A sphere of radius \(0.500 \mathrm{~m}\), temperature \(27.0^{\circ} \mathrm{C}\), and emissivity \(0.850\) is located in an environment of temperature \(77.0^{\circ} \mathrm{C}\). At what rate does the sphere (a) emit and (b) absorb thermal radiation? (c) What is the sphere's net rate of energy exchange?

Short Answer

Expert verified
The sphere emits at 459 W, absorbs 886.9 W, and the net exchange is 427.9 W.

Step by step solution

01

Gather Known Values

We begin by identifying the known values in the problem:- Radius of the sphere, \( r = 0.500 \, \text{m} \).- Temperature of the sphere, \( T_s = 27.0^{\circ} \text{C} = 300.15 \, \text{K} \).- Emissivity of the sphere, \( \epsilon = 0.850 \).- Temperature of the environment, \( T_e = 77.0^{\circ} \text{C} = 350.15 \, \text{K} \).- Stefan-Boltzmann constant, \( \sigma = 5.67 \times 10^{-8} \, \text{W/m}^2 \cdot \text{K}^4 \).
02

Calculate Surface Area of the Sphere

The surface area \( A \) of a sphere is calculated using the formula:\[ A = 4 \pi r^2 \]Substituting the radius:\[ A = 4 \pi (0.500)^2 = 3.1416 \, \text{m}^2 \]
03

Calculate the Rate of Emission

The rate of emission \( P_{emit} \) by the sphere is given by the formula:\[ P_{emit} = \epsilon \cdot \sigma \cdot A \cdot T_s^4 \]Substitute the known values:\[ P_{emit} = 0.850 \times 5.67 \times 10^{-8} \times 3.1416 \times (300.15)^4 \]Calculate the expression to find \( P_{emit} \approx 459.0 \, \text{W} \).

Task description:
In the worked solution on the radiating sphere, what is the environment's temperature in kelvin?

Source material:

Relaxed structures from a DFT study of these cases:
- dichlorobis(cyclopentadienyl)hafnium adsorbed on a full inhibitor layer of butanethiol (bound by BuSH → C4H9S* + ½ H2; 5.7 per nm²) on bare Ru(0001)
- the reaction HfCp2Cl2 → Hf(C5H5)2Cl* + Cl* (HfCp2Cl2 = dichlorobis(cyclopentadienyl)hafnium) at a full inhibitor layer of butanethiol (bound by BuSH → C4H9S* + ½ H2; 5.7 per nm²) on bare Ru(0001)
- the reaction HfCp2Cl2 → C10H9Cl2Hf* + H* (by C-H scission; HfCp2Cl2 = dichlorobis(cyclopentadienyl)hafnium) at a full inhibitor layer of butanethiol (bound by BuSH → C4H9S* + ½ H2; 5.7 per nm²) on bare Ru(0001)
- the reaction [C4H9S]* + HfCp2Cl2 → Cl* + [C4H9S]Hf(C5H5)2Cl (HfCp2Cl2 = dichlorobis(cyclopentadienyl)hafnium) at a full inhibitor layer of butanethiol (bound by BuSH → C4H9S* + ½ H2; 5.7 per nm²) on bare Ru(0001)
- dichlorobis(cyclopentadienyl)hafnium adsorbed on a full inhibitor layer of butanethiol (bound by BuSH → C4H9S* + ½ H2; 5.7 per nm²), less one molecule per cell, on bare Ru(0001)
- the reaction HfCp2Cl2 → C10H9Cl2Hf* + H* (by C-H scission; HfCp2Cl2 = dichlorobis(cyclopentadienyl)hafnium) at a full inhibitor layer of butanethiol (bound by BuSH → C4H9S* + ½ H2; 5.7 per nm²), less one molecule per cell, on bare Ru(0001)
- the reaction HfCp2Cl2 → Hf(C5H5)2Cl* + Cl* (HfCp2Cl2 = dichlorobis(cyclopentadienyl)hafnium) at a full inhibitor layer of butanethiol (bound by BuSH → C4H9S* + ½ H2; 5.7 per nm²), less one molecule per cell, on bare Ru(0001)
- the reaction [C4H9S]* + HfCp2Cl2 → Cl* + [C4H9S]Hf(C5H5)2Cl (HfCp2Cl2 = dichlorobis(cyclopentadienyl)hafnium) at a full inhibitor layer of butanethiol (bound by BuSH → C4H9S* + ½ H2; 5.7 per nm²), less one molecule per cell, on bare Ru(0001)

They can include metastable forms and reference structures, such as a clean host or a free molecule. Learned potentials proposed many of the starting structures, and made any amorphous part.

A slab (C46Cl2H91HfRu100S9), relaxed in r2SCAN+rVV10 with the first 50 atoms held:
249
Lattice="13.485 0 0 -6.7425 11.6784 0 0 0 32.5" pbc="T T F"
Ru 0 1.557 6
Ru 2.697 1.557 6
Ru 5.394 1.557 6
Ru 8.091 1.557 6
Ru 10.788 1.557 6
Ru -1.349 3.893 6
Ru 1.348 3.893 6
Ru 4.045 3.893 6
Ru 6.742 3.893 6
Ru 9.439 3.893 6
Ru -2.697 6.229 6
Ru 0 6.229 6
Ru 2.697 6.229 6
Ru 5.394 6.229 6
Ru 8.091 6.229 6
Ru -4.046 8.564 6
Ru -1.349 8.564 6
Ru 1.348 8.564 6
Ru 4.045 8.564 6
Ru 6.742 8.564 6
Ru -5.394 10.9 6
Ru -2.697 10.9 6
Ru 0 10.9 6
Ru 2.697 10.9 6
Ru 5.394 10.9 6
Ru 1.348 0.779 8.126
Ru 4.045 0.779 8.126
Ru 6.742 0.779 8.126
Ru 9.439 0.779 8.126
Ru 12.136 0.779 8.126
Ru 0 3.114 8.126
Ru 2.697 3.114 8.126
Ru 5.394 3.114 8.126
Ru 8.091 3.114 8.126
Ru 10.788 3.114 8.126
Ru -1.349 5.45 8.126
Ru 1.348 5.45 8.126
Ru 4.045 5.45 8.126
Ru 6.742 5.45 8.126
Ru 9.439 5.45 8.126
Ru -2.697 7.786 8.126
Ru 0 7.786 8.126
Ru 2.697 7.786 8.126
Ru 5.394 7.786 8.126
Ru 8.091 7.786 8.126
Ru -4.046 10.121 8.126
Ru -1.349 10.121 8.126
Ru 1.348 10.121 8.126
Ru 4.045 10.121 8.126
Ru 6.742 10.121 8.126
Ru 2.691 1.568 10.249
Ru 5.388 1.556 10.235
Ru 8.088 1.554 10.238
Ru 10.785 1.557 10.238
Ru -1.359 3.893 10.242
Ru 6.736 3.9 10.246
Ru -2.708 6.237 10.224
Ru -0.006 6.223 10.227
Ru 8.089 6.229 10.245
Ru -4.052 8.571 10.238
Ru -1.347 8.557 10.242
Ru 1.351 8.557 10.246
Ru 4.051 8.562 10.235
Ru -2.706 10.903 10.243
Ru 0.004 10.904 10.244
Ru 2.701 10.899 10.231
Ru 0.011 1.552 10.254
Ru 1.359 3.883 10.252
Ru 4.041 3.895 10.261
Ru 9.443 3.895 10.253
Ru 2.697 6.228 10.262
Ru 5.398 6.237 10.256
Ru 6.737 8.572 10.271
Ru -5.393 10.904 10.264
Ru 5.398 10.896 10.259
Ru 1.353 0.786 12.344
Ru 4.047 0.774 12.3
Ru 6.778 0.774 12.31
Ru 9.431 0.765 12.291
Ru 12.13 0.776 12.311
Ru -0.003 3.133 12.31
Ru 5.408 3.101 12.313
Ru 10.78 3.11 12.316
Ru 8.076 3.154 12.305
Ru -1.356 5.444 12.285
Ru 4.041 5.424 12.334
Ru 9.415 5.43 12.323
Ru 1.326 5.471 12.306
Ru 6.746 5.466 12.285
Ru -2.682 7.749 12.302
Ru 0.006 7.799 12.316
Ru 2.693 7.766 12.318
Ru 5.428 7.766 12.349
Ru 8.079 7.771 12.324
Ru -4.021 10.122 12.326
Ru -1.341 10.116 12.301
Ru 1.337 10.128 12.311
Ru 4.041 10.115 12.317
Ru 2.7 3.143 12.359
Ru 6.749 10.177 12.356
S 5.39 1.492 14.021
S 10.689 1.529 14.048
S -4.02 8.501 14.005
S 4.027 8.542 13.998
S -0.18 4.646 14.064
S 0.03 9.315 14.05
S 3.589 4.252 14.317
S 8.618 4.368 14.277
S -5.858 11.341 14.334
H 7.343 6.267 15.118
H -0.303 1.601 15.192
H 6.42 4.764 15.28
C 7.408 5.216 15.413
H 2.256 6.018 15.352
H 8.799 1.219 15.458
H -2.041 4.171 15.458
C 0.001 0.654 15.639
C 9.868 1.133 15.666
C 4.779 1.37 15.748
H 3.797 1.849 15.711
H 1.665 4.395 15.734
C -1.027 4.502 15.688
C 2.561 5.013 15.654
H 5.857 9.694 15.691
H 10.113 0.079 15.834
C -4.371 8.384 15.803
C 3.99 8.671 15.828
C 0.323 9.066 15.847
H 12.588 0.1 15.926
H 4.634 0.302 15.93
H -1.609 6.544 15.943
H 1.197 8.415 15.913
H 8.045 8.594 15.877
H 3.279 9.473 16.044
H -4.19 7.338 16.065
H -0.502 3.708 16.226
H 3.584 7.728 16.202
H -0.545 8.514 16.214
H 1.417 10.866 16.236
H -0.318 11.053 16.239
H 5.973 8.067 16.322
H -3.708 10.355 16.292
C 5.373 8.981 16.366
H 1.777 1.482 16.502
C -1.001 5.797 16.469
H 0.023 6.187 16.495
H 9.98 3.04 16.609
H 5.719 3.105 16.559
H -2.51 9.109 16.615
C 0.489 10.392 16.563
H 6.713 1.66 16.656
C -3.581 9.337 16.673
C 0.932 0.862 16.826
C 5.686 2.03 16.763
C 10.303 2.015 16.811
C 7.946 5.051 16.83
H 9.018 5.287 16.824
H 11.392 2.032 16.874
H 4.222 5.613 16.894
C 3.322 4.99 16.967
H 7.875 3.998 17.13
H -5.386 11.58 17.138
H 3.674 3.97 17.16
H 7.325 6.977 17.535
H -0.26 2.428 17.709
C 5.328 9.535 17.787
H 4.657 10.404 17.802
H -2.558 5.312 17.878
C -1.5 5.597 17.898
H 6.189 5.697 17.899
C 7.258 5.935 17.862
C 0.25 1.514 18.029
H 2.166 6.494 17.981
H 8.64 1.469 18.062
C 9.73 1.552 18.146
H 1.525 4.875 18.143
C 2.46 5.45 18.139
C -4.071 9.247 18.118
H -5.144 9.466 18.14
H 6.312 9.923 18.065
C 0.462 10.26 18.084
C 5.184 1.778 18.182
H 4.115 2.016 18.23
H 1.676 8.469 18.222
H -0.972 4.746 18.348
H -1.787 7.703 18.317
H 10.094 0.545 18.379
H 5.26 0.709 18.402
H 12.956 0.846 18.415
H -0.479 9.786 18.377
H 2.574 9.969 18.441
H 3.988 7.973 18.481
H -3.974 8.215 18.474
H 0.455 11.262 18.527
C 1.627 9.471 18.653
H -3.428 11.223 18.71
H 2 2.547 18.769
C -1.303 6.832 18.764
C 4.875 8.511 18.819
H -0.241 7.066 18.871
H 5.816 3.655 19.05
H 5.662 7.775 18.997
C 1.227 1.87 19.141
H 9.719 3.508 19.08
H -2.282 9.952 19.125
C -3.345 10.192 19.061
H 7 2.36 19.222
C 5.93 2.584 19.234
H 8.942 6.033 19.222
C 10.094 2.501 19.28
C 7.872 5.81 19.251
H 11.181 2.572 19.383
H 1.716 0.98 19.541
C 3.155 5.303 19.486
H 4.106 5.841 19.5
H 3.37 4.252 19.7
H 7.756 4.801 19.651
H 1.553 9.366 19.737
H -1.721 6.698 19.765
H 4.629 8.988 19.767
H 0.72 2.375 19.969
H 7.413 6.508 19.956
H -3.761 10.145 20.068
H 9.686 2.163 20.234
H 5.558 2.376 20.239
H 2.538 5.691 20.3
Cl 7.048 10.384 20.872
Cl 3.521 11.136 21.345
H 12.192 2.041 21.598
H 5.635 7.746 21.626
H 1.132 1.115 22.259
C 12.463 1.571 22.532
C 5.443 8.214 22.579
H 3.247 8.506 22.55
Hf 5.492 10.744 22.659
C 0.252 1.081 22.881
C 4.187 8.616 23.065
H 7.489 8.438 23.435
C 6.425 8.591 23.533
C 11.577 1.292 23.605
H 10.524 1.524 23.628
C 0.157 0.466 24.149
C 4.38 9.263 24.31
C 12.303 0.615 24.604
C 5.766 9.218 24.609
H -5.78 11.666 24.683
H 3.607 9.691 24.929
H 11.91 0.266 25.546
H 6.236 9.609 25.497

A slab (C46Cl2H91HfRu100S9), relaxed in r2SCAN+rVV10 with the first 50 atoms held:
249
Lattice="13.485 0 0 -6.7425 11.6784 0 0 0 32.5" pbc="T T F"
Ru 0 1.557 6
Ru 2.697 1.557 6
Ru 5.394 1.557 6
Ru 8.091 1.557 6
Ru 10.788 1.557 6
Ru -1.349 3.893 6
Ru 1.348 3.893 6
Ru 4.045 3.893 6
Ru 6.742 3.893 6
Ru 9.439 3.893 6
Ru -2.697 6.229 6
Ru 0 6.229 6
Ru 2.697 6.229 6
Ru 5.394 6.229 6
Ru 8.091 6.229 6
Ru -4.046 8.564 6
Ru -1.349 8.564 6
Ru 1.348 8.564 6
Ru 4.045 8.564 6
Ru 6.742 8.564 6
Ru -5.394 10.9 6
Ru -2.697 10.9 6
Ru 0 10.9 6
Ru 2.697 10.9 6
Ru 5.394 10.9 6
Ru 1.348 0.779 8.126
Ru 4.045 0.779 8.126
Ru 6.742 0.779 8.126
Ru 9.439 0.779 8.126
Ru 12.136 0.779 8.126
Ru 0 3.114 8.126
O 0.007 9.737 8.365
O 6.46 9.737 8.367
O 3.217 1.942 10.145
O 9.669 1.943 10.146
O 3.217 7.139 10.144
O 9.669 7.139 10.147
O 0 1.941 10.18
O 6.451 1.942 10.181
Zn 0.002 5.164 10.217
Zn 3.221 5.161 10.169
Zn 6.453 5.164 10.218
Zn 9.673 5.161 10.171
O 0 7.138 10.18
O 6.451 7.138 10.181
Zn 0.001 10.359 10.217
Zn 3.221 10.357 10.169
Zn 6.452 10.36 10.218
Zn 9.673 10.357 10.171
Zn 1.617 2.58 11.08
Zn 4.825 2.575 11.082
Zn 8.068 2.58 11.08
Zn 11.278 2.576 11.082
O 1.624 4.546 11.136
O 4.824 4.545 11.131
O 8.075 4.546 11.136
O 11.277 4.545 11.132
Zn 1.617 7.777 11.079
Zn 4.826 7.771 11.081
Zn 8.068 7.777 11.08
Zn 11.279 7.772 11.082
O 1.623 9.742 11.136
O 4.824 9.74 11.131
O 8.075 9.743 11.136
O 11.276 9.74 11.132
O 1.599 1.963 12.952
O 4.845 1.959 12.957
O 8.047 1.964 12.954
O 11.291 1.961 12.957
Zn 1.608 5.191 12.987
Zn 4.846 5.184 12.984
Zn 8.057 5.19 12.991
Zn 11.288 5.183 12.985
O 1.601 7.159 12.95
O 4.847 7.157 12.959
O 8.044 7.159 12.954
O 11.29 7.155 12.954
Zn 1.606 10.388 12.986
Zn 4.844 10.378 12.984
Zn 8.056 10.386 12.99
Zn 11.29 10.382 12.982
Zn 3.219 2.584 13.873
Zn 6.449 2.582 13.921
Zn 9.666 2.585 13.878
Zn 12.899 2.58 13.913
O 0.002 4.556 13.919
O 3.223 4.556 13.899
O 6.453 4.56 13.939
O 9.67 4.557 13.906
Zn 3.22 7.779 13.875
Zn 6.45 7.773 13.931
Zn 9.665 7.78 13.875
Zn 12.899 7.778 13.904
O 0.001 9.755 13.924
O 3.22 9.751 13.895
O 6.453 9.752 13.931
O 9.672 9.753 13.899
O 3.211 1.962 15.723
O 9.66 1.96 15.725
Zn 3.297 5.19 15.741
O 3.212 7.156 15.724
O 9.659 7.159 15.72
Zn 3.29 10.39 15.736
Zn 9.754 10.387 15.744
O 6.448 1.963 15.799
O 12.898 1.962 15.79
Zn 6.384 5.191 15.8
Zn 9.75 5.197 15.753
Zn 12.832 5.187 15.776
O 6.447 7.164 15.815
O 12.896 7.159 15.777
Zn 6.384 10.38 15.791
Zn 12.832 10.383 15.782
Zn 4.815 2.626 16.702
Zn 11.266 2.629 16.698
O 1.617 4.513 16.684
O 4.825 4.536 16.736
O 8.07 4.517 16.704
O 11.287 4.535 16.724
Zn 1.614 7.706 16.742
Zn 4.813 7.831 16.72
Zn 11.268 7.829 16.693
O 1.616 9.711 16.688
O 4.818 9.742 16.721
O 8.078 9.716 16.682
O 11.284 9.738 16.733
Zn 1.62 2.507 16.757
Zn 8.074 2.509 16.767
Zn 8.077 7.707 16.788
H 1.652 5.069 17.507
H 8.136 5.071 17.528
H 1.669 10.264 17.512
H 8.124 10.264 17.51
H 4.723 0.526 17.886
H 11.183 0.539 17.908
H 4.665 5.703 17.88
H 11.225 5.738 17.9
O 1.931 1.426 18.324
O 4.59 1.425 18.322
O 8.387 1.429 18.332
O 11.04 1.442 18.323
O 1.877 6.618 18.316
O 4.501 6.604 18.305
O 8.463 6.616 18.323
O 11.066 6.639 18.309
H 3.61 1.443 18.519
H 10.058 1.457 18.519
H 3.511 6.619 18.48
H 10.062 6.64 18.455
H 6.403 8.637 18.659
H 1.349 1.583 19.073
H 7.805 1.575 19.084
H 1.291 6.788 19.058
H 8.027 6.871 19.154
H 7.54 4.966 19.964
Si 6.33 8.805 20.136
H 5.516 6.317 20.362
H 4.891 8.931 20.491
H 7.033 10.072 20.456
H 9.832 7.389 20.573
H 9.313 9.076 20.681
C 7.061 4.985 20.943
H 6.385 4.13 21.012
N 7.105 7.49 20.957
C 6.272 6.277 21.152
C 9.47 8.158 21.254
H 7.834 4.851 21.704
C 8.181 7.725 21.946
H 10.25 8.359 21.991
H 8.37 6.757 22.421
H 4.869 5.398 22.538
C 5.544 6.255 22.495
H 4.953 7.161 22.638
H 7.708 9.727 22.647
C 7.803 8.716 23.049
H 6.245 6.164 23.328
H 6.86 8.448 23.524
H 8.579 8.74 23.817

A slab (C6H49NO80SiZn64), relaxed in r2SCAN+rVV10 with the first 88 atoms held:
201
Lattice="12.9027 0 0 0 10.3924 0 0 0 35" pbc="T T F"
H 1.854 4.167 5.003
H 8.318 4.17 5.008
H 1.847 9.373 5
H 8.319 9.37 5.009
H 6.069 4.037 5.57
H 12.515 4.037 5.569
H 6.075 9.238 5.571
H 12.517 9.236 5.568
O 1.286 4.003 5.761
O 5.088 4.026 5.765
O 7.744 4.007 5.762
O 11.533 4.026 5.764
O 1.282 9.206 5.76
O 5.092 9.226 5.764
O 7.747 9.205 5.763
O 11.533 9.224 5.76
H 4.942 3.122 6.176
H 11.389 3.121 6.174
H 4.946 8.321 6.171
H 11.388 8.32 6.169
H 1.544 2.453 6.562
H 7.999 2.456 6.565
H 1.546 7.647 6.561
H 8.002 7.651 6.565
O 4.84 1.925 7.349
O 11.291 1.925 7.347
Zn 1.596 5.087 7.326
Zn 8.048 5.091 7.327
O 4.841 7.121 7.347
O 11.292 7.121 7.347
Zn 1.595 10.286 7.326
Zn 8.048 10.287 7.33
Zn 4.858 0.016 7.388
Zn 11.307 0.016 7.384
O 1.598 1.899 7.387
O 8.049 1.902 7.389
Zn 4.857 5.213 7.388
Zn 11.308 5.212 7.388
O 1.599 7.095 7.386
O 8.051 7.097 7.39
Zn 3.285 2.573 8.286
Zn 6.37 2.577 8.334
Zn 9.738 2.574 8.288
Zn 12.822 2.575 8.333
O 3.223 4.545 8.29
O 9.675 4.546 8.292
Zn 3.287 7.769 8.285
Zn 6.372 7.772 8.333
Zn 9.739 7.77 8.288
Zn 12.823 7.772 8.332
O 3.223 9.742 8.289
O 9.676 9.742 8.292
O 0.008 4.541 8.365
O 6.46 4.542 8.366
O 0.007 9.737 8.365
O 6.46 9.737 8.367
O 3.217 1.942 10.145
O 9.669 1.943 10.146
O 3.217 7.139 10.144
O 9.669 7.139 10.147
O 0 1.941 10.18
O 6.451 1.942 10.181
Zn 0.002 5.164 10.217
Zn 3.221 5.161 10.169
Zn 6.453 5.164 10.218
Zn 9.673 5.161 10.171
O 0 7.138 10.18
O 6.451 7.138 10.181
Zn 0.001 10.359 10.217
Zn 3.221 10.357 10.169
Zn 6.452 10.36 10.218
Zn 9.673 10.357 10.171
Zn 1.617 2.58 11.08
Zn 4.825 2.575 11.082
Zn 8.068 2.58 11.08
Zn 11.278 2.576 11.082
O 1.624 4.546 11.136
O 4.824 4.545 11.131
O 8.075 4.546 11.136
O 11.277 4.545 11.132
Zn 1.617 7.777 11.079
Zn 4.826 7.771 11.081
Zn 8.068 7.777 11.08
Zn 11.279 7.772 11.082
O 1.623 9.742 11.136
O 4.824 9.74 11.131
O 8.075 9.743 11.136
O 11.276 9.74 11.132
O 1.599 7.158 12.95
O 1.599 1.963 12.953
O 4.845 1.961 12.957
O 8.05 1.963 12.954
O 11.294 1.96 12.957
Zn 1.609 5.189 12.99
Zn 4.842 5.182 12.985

Response box:
350.15 K